To do ▸ From the data underneath, reproduce exactly the stretch that begins at the line with "MoSSe & - &" and ends after the line with "In3GaTe2Se2 & Cm, no.".

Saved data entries

formula & symmetry & system & method & remark & result & experiment \\
\hline
Mg4SnSi & P4/mmm, no. 123 & - & DFT-PBE & - & volume 23.8 Å³ per atom & - \\
HfO2 & P21212 & (010) surface, 7.7 Å film & HSEsol & - & calculated band gap 3.18 eV & bulk HfO2 (monoclinic, P21/c): band gap = 5.8 eV \\
Sn4SSe7 & - & neutral S-on-Se antisite defect (S_{Se}) (site 4 of 7) in a sheet, 36-atom supercell, referenced to the pure elements & DFT-PBE & - & defect formation energy -0.04 eV & - \\
PtGe4 & P4/nbm, no. 125 & (101) slab, slab thickness = 5.7 Å & DFT-PBE & - & work function 4.30 eV & - \\
AuCuSn2 & Imm2, no. 44 & (010) slab, slab thickness = 5.3 Å & DFT-PBE & - & surface energy 0.86 J/m² & - \\
LaScBiAlO6 & R3, no. 146 & - & DFT-PBE & - & lattice constant a 5.773 Å; lattice constant c 13.92 Å & - \\
LaAlRu & Imma, no. 74 & - & DFT-PBE & doubtful: the cell and its end members may not have kept one structure & energy of mixing from LaRu2 and LaAl2 in the Fd-3m structure -140.8 meV/atom & - \\
Al2AsSb & P3m1 & (11-20) surface, 6.3 Å film & DFT-PBEsol & - & surface energy 0.63 J/m² & - \\
SnSi3Ge4 & Amm2, no. 38 & Bi dopant on a Ge site (Bi_{Ge}) (next to 2 Si and 2 Sn), 1 of 16 replaced & DFT (LDA) & doubtful: it includes the strain energy of another functional's geometry & substitution energy 1.48 eV & - \\
GeSi5C5Sn & R3 & P substituting for Si (site 2 of 3), 1 in 10 & DFT-PBE & - & substitution energy 1.02 eV & - \\
FeAsS (iron arsenide sulfide) & P21/c, no. 14 & (010) slab, slab thickness = 8.4 Å & DFT-PBE & doubtful & work function 4.72 eV & - \\
AgCuAl & P3m1, no. 156 & neutral Cu vacancy (V_{Cu}), 27-atom supercell, referenced to the pure elements & DFT-PBEsol & - & defect formation energy 0.90 eV & - \\
NbAs & I41md & - & PET-MAD-S 1.6 (machine-learned potential) & - & volume 17.6 Å³ per atom & volume = 17.39 Å³/atom (diffraction) \\
K2RbCl3 & I4/mmm, no. 139 & (110) slab, slab thickness = 9.5 Å & DFT-PBEsol & - & electron affinity 1.24 eV & - \\
Ga3Al3Sb3BiAs2 & Cm, no. 8 & - & PET-MAD-S 1.6 (machine-learned potential) & - & energy of formation -0.29 eV per atom & - \\
Ag3SbSe3 & R3c, no. 161 & - & LAK & - & hole mass (harmonic mean over directions) 0.444 m_e & - \\
HfZr2AlC4 & Pmmm, no. 47 & Nb dopant on a Zr site (Nb_{Zr}), dopant: Nb, 25% & DFT (LDA) & - & density of states within about 0.4 eV of the Fermi level 0.292 states/eV per atom & - \\
ZrTiSe4 & P2/m, no. 10 & - & DFT (LDA) & - & density of states at the Fermi level 0.233 states/eV per atom & - \\
rock salt vanadium(IV) carbide & Fm-3m, no. 225 & (001) slab, slab thickness = 16.5 Å & DFT (LDA) & - & calculated band gap 0.00 eV & bulk VC (NaCl type, Fm-3m): band gap = 0 eV (a metal, no gap) \\
HfZr3O8 & Immm, no. 71 & (001) slab, slab thickness = 6.9 Å & DFT-PBE & - & mean distance to the nearest neighbour 2.006 Å; distance between the film's outermost nuclei 6.385 Å; shortest distance between two atoms 1.927 Å & - \\
VW & Pm-3m, no. 221 & - & DFT-PBE & - & volume 14.7 Å³ per atom & - \\
MoSSe & - & ultrathin sheet & DFT-HSE06 & doubtful & electron affinity 4.17 eV & - \\
Y2ScGaN4 & R3m, no. 160 & - & DFT-PBEsol & - & lowest optical phonon at the zone centre (negative if imaginary) 77.45 cm⁻¹ & - \\
In3GaTe2Se2 & Cm, no. 8 & - & PET-OMat-S+D3(BJ) (machine-learned potential) & - & lowest optical phonon at the zone centre (negative if imaginary) 36.54 cm⁻¹ & - \\
Rh2Sn & Pnma & (100) surface, 8.3 Å film & DFT-PBEsol & - & density of states within about 0.2 eV of the Fermi level 0.967 states/eV per atom & - \\
Ga5PAs4 & Cm & - & DFT-PBEsol & - & calculated widest gap near the Fermi level 0.665 eV; calculated gap between filled and empty levels 0.665 eV & GaP0.2As0.8 (alloy, F-43m): band gap = 1.67 eV (polycrystal, 1e+17 carriers per cm³, 300 K, direct, electroreflectance) \\
monoclinic AlNbO4 & C2/m & - & DFT-PBEsol & - & shear modulus (Hill average) 77.78 GPa; Young's modulus (Hill average) 204.7 GPa; Poisson's ratio (Hill average) 0.316; longitudinal speed of sound in a polycrystal 8.172 km/s; transverse speed of sound in a polycrystal 4.238 km/s; elastic Debye temperature 621.2 K & - \\
WMoC & I-4m2, no. 119 & Si dopant on a C site (Si_{C}) (next to 2 Mo and 4 W), 1 of 10 replaced & DFT-PBEsol & - & lattice constant a 4.328 Å; lattice constant c 8.040 Å; mean distance from the doped site to its 6 nearest neighbours 2.333 Å; change in volume per atom 3.205 % & - \\
MnP-type platinum monogermanide & - & - & DFT-PBEsol & - & lattice constant a 5.742 Å; lattice constant b 3.696 Å; lattice constant c 6.099 Å; density 13.74 g/cm³; mean distance to the nearest neighbour 2.488 Å; shortest distance between two atoms 2.488 Å & a = 5.75, b = 3.72, c = 6.11 Å (powder, X-ray diffraction, on the paper's own axes) \\
AuCd-type MoPt & - & (001) slab, slab thickness = 4.9 Å & DFT (LDA) & - & surface energy 2.51 J/m² & - \\
TaNb3N4 & Pmm2, no. 25 & neutral Nb vacancy (V_{Nb}) (site 1 of 3), 32-atom supercell, referenced to the pure elements & DFT (LDA) & doubtful: it includes the strain energy of another functional's geometry & defect formation energy 2.54 eV & - \\
TiMoN2 & P3m1, no. 156 & - & DFT-r2SCAN & - & density of states within about 0.4 eV of the Fermi level 0.415 states/eV per atom; spin polarisation near the Fermi level -8.89 %; largest spin moment on one atom 0.486 μB & - \\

Task solution ▸
MoSSe & - & ultrathin sheet & DFT-HSE06 & doubtful & electron affinity 4.17 eV & - \\
Y2ScGaN4 & R3m, no. 160 & - & DFT-PBEsol & - & lowest optical phonon at the zone centre (negative if imaginary) 77.45 cm⁻¹ & - \\
In3GaTe2Se2 & Cm, no. 8 & - & PET-OMat-S+D3(BJ) (machine-learned potential) & - & lowest optical phonon at the zone centre (negative if imaginary) 36.54 cm⁻¹ & - \\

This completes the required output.